Thermoelectrohydrodynamic convection in parallel plate capacitors under dielectric heating conditions

The thermal convection of dielectric fluid in an alternating electric field is investigated by the linear stability theory. We consider fluid layers confined in parallel plate capacitors without any externally imposed temperature difference. Only the internal heating by dielectric loss generates temperature gradients. The thermal variation of fluid permittivity induces electrical heterogeneity in the fluid and results in the dielectrophoretic (DEP) force, which can drive the convective motion of fluid. Assuming electric fields of high frequency, we develop a theoretical model to describe the flow dynamics under dielectric heating.

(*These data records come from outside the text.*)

First-principles data

crystal & system & functional & remark & segregation energy from the same sort of site in bulk NiAl (negative if bound) (most stable site) [eV] \\
\hline
magnesium incorporated on the aluminum sublattice at the Σ5 (310) symmetric tilt grain boundary about [001] in CsCl-type NiAl & number of solute atoms per unit GB area = 1.29 nm⁻² & DFT-PBEsol & not checked against measurements & -0.36 \\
Simulation summary

At the r2SCAN+rVV10 level, the reaction [C4H9S]* + AlCl3 → Cl* + [C4H9S]AlCl2* at a full inhibitor layer of butanethiol (bound by BuSH → C4H9S* + ½ H2; 5.7 per nm²), less one molecule per cell, on bare Ru(0001) (1.57 nm² cell) (remark: not checked against measurements) shows an adsorbed-product state energy with respect to the isolated reactants of -1.50 eV.
According to RPBE//rev-vdW-DF2, CCC* dissociation into C2* and C* on the Si-terminated Mo₅Si₃(110) surface (remark: not checked against measurements) has a reaction energy relative to isolated adsorbed species, without coadsorbate interactions of 1.43 eV.
According to rev-vdW-DF2, MoF₆* → MoF₅* + F* on Mo(110) (remark: this method puts whole depositions too far uphill; an adsorbed state has a lower form, perhaps behind a barrier) has a reaction energy relative to isolated adsorbed species, without coadsorbate interactions of -1.88 eV.
According to rev-vdW-DF2//r2SCAN+rVV10, the etch step (*Si)2SiF2 + H2O(g) → (*Si)SiF2(OH) + *SiH (H2O breaking the Si-Si back bond; once the site has reacted with 1 F2) on Si(111), with one F on each top Si atom (1.15 nm² cell) (remark: not checked against measurements; an adsorbed atom starts beneath the surface; other bonds change too) has an energy of the product state with respect to the non-interacting reactants of -0.77 eV.
According to HSE06-D3(BJ)//r2SCAN+rVV10, the reaction Cl* + H* → HCl(g) (recombinative desorption) at neighbouring atoms of two dimers in one row (Si-Cl and Si-H) on otherwise clean Si(001)-2×1 with one Sn atom substituted at the nearest equivalent top-layer site that is not bonded to the site (2.36 nm² supercell) (remark: not checked against measurements; a state with two lone dangling bonds may have a lower, spin-polarized form) has a ΔE to the non-interacting products (reaction energy) of 2.64 eV, a reaction energy to the adsorbed products, before desorption of 2.21 eV and an energy needed to release the adsorbed product into the gas phase of 0.44 eV.
At the RPBE//rev-vdW-DF2 level, AlBr₃* dissociation to AlBr₂* + Br* on the Al₃Sc(111) surface exposing both Al and Sc (remark: this method puts whole depositions too far uphill) shows a reaction energy relative to isolated adsorbed species, without coadsorbate interactions of -0.23 eV.
According to RPBE//rev-vdW-DF2, the reaction Pt(MeCp)(CH3)* → Pt(CH3)* + (MeCp)* on Pt(111) (remark: this method puts whole depositions too far uphill) has a reaction energy relative to isolated adsorbed species, without coadsorbate interactions of -0.19 eV.
At the rev-vdW-DF2 level, the reaction CH3N(CH3)CH2CHN(CH3)CH3* → CH3N(CH3)CH2CHN(CH2)CH3* + H* on Si-terminated NiSi2(111) (remark: not checked against measurements) shows a reaction energy relative to isolated adsorbed species, without coadsorbate interactions of 0.22 eV.
At the r2SCAN+rVV10 level, the reaction Mo(MeCp)(CO)2(NO) → O* + C8H7MoNO2* (Mo(MeCp)(CO)2(NO) = dicarbonyl(methylcyclopentadienyl)(nitrosyl)molybdenum) at a full inhibitor layer of (dimethylamino)trimethylsilane (bound by SiMe3(NMe2) → SiC5H14N* + ½ H2; 2.0 per nm²) on clean (110) surface of tungsten (surface cell area 1.48 nm²) (remark: not checked against measurements; the inhibitors move aside, over an unknown barrier) shows an adsorbed-product state energy with respect to the isolated reactants of -4.91 eV.
At the r2SCAN+rVV10 level, the reaction SiH2* → SiH* + H* (decomposition of an adsorbed fragment; the group's H moves to a surface Ge atom that is bonded to its site) bridging neighbouring atoms of two dimers in one row (Ge and Ge) on otherwise clean Ge(001)-2×1, strained by +1.5% in its plane (2.64 nm² cell) (remark: not checked against measurements; a state with two lone dangling bonds may have a lower, spin-polarized form) shows a reaction energy (ΔE_rxn) of 0.30 eV.
At the rev-vdW-DF2//r2SCAN+rVV10 level, the reaction O-H* + GeH4 → O-GeH3* + H2 on amorphous Al₂O₃ surface bearing 7.2 OH groups per nm² (surface cell area 1.11 nm²) (remark: not checked against measurements; one patch of a glass that a learned potential made; other bonds change too; the slab has a lower form) shows an adsorbed-product state energy with respect to the isolated reactants of -0.24 eV, a reaction energy from the separated reactants to the separated products of -0.16 eV and an energy cost of desorbing the volatile by-product of 0.07 eV.
According to optB88-vdW//rev-vdW-DF2, the elementary step CH₃F* → CH₃* + F* on the Si-terminated (011) surface of MnP-type RhSi (axes b < a < c) (remark: not checked against measurements) has a reaction energy relative to isolated adsorbed species, without coadsorbate interactions of -2.64 eV.
At the rev-vdW-DF2 on r2SCAN+rVV10 geometries level, the reaction Mg-O + H2O → Mg-OH + H-O of one molecule with one Mg-O bond in non-crystalline CaMgSi₂O₆ (at one 2.02 Å bond picked for a low transition state and for a low product, with the attacked Mg bonded to 5 O, and the leaving O to 1 Si, 1 Mg and 1 Ca at angles of 88° and 118° to the bond) (remark: the same calculation in r2SCAN+rVV10 missed its lab check on reaction energies; a learned potential made the glass; other bonds change too; the search is unsure in glasses with a metal; the attacked bond doesn't fully break; includes a lasting rearrangement of the glass) shows a reaction energy relative to the gas-phase molecule and the pristine glass (negative = exothermic) of -1.13 eV.
At the r2SCAN+rVV10//rev-vdW-DF2 level, the reaction Mo((CH3)3CN)(N(CH3)2)2* → Mo(N(CH3)2)2* + (CH3)3CN* on Si-terminated Mo3Si(110) (remark: this method puts whole depositions too far uphill) shows a reaction energy relative to isolated adsorbed species, without coadsorbate interactions of -0.61 eV.
At the rev-vdW-DF2 level, NiI₂* → NiI* + I* on Ni(111) (remark: this method puts whole depositions too far uphill) shows a reaction energy relative to isolated adsorbed species, without coadsorbate interactions of 0.26 eV.
At the RPBE//rev-vdW-DF2 level, CH₃CH₂OH* → CH₃CH₂O* + H* on Co(0001) (remark: not checked against measurements) shows a reaction energy relative to isolated adsorbed species, without coadsorbate interactions of -0.57 eV.
According to rev-vdW-DF2, Al(CH₃)ClF* dissociation to Al(CH₃)Cl* + F* on the IrAl(110) surface exposing both Al and Ir (remark: this method puts whole depositions too far uphill) has a reaction energy relative to isolated adsorbed species, without coadsorbate interactions of 0.81 eV.
According to RPBE//rev-vdW-DF2, RhCl₃* + Al* → RhCl₂* + AlCl* on Rh(111) (remark: this method puts whole depositions too far uphill) has a reaction energy relative to isolated adsorbed species, without coadsorbate interactions of -1.29 eV.
At the r2SCAN on r2SCAN+rVV10 geometries level, the reaction Si-H + H2O → Si-OH + H2 of one molecule with one Si-H bond in silicon-rich hydrogenated amorphous silicon nitride (SiN:H) with 13% H (modelled as Si52N56H16) (lowest found in a search over such bonds) (remark: the same calculation in r2SCAN+rVV10 missed its lab check on reaction energies; the glass is a bond-switching model) shows a reaction energy E_rxn (w.r.t. the isolated molecule and bare glass, by-product outgassed, negative if downhill) of -1.26 eV.
According to r2SCAN+rVV10//rev-vdW-DF2, the surface reaction Co(TMEDA)Cl₂(ads) + AlCl₂(ads) → Co(TMEDA)Cl(ads) + AlCl₃(ads) on CoAl(110) with Al/Co termination (tmeda: tetramethylethylenediamine) (remark: this method puts whole depositions too far uphill; the energy of spin polarization is rev-vdW-DF2's; the slab's lower magnetic state isn't used) has a reaction energy relative to isolated adsorbed species, without coadsorbate interactions of -0.50 eV.
At the rev-vdW-DF2//r2SCAN+rVV10 level, the reaction hexyne → C6H10* (in which its C bonds to the surface's O; hexyne = 3-hexyne) on hydroxylated ZrO₂(1̄11) in the monoclinic phase, with 4.5 bridging OH/nm² (surface cell area 1.33 nm²) (remark: not checked against measurements) shows an adsorbed-product state energy with respect to the isolated reactants of -0.31 eV.
According to RPBE//rev-vdW-DF2, Ta(CH₃CH(CH₂)CH₃)Br₄* + H* → TaBr₄* + CH₃CH(CH₃)CH₃* on the Al-terminated Al₃Ta(110) surface (remark: this method puts whole depositions too far uphill) has a reaction energy relative to isolated adsorbed species, without coadsorbate interactions of -1.89 eV.
According to r2SCAN+rVV10, the reaction Si-O + H2O → Si-OH + H-O of one molecule with one Si-O bond in densified a-SiO₂ (one scissile bond of 1.65 Å selected for a low-lying transition state, with 4 O around the target Si and 2 Si around the leaving O, whose other bond is at 123° to it) (remark: this method missed its lab check on reaction energies; the glass is a bond-switching model) has a reaction energy relative to the gas-phase molecule and the pristine glass (negative = exothermic) of -0.90 eV.
At the r2SCAN+rVV10 level, the reaction Si-C + H2O → Si-OH + H-C of one molecule with one Si-C bond in hydrogenated amorphous silicon carbonitride (a-SiCN:H, 39 at.% H, Si₃₆N₂₂C₂₈H₅₄ cell) (attack on one representative Si center with 1 H, 1 N and 2 C neighbors, breaking its 1.85 Å bond to C with 1 H and 3 Si neighbors at 106°, 110° and 116° to that bond) (remark: this method missed its lab check on reaction energies; the glass is a bond-switching model) shows a reaction energy relative to the gas-phase molecule and the pristine glass (negative = exothermic) of 0.44 eV.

For simplicity, the capacitor is placed either in microgravity environments or in a horizontal configuration on the earth. We determine the critical conditions for the DEP force to overcome stabilizing diffusion effects for convection generation. All the analyses are performed in the light of the similarity between the DEP force and the thermal Archimedean buoyancy, introducing an effective electric gravity. Examining energy transfer processes to convection flow, we confirm that the driving mechanism of convection in microgravity is similar to the ordinary thermal convection but in an electric effective gravity except for a stabilizing thermoelectric feedback effect. In the horizontal configuration, we show that the competition of the electric gravity with the earth's gravity affects the critical conditions and enriches the flow patterns of the resulting convection.

Figure 1

Geometrical configuration of the problem.

Figure 2

Base states for some values of the thermoelectric parameter ${\gamma }_e$ [Eq. (16)]. Profiles of (a) the temperature ${\theta }_b$; (b) the real part of electric field, $-d{\varphi }_b/dz$; (c) the imaginary part of electric field, $-d{\psi }_b/dz$; and (d) the electric gravity ${\mathbf{g}}_{e,b}=-G_{e,b}{\mathbf{e}}_z$. The loss tangent is fixed at $tan\delta =0.05$. The temperature, the electric fields, and the electric gravity have been normalized by $\mathrm{\Delta }T$, ${\mathrm{\Phi }}_0/d$, and $G_{e,0}$, respectively. See Eqs. (15) and (19) for the definitions of $\mathrm{\Delta }T$ and $G_{e,0}$.

Figure 3

The stability of the base quiescent states in microgravity environments ($\mathrm{Ra}=0$). (a) Marginal stability curves for some values of the thermoelectric parameter ${\gamma }_e$ for $tan\delta =0.05$. (b) Critical electric Rayleigh number $L_c$. (c) Critical wave number $k_c$.

Figure 4

The critical mode in microgravity for ${\gamma }_e=0.044$ and $tan\delta =0.05$. The critical wave number and the electric Rayleigh number are $k_c=4.306$ and $L_c=844.5$.

Figure 5

Powers of different energy transfer mechanisms to perturbation flows at critical conditions [see Eq. (30)]. All the powers have been normalized by twice the flow kinetic energy $K$. (a) Variation of powers as a function of the thermoelectric parameter ${\gamma }_e$. The loss tangent is fixed at $tan\delta =0.05$. (b) Variation of powers as a function of $tan\delta$. The parameter ${\gamma }_e$ is fixed at ${\gamma }_e=0.1$.

Figure 6

Critical parameters and critical modes in a horizontal capacitor for a given loss tangent and thermoelectric parameter, $tan\delta =0.05$ and ${\gamma }_e=0.001$. (a) Critical electric number $L_c$ as a function of the Rayleigh number $\mathrm{Ra}$. (b) Critical wave number $k_c$ as a function of $\mathrm{Ra}$. (c)–(e) Critical modes for different $\mathrm{Ra}$: (c) $\mathrm{Ra}=12.167$, $L_c=1032.5$, and $k_c=4.440$; (d) $\mathrm{Ra}=79.507$, $L_c=931.2$, and $k_c=4.588$; and (e) $\mathrm{Ra}=569.72$, $L_c=0$, and $k_c=3.978$.

Figure 7

Powers of different energy transfer mechanisms to perturbation flows under critical conditions in a horizontal capacitor. All the powers have been normalized by twice the flow kinetic energy $K$. The loss tangent and thermoelectric parameters are fixed at $tan\delta =0.05$ and ${\gamma }_e=0.001$.